LOS ANGELES (CBSLA.com) — City officials rolled out a new initiative Monday aimed at preventing kids from smoking through education efforts geared at parents and retailers.

Ten-year old Anthony Nava and his family live in L.A.’s Westlake District, where supermarkets are outnumbered by small convenience stores.

“They sell big bottles of alcohol, beer, cigarettes and all that stuff which makes me think that they should not do that,” according to Nava.

He’s among the target audience in a new plan announced by City Attorney Mike Feuer to educate store owners about the penalties of selling cigarettes and similar products to minors, according to CBS2/KCAL9’s Jeff Nguyen.

Each year in the Southland and throughout California, 45 million cigarettes are sold to minors, according to Feuer.

Health experts say products like these – that come in a variety of sweet fruity flavors – often get kids hooked on smoking.

As part of its crackdown, the city is conducting about 800 compliance checks this year – nearly double from last year. The company that operates Ralphs and Food 4 Less is joining the effort to make sure its employees don’t sell to kids.

Fines for violators start at $400 and can go up into the thousands.

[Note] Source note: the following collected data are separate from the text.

DFT results

| Formula | Space group | Case | Functional | Remark | Result |
|---|---|---|---|---|---|
| orthorhombic Al1 As1 In1 P1 | Pmm2 | +2% uniaxial strain along [100] | PBEsol+D3(BJ) | - | me* 0.10 m0 |
| cubic BaSnO3 | Pm-3m | +1% uniaxial strain along [111], other dimensions held | GGA-PBEsol | - | lowest optical phonon frequency at Γ (imaginary shown as negative) 116.5 cm⁻¹ |
| monoclinic Ga4 S3 Se1 | Pm | - | GGA-PBEsol | - | ΔEf -0.56 eV per atom |
| orthorhombic Cu3 In5 Sb1 Sn3 | Amm2 | - | GGA-PBEsol | - | atomic volume 23.3 A^3/atom |
| rhombohedral Co3 Ir1 Si4 | R3 | - | GFN1-xTB (tight binding) | without LO-TO splitting | maximum zone-center phonon frequency (no LO-TO splitting) 388 cm⁻¹ |
| rhombohedral Al2 O3 | R3m | -2.4% uniaxial strain along [0001] | PBE+D4 | - | hole effective mass (harmonic mean over directions) 0.785 m0; strain-induced change in total energy 6.161 meV per atom; uniaxial tensile stress (negative in compression) -9.088 GPa |
| trigonal Ga1 N2 Sc1 | P3m1 | - | GGA-PBE | - | bulk modulus 146 GPa |
| monoclinic S2 Se4 Sn3 | C2/m | C2/m order with 44% unlike pairs | PBE+D3(BJ) | - | atomic volume 24.6 A^3/atom |
| monoclinic Ag2 Cu3 In1 Sn2 | Pm | +3% shear strain between [001] and [010] | r²SCAN | - | average nearest-neighbour interatomic distance 2.641 Å; minimum distance from In to its nearest neighbors 2.746 Å; largest In–ligand distance in the first coordination shell 2.970 Å |
| HgCdSTe | R3m | - | MACE-MPA-0 (machine-learned potential) | - | bulk modulus 39 GPa |
| rhombohedral LaGaO₃ | R3̄c | +1.2% biaxial strain in the (0001) plane | GGA-PBE | - | lowest optical phonon frequency at Γ (imaginary shown as negative) 45.96 cm⁻¹ |
| Mo1 S4 W1 | - | free-standing 2D crystal, +1.5% biaxial strain in its plane | revPBE | - | electron affinity (EA) 4.11 eV |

Repeat offenders can have their tobacco license suspended as well.

“When our youth enter these stores they are exposed tobacco advertising,” said Los Angeles Count Interim Health Officer Jeffrey Gunzenhauser.

For Nava, however, he says he wants to own his own market when he grows up.

“If I have my own store, I would not sell drugs, alcohol and cigarettes and things,” he said. “I’ll probably sell food and snacks. Good heath food.”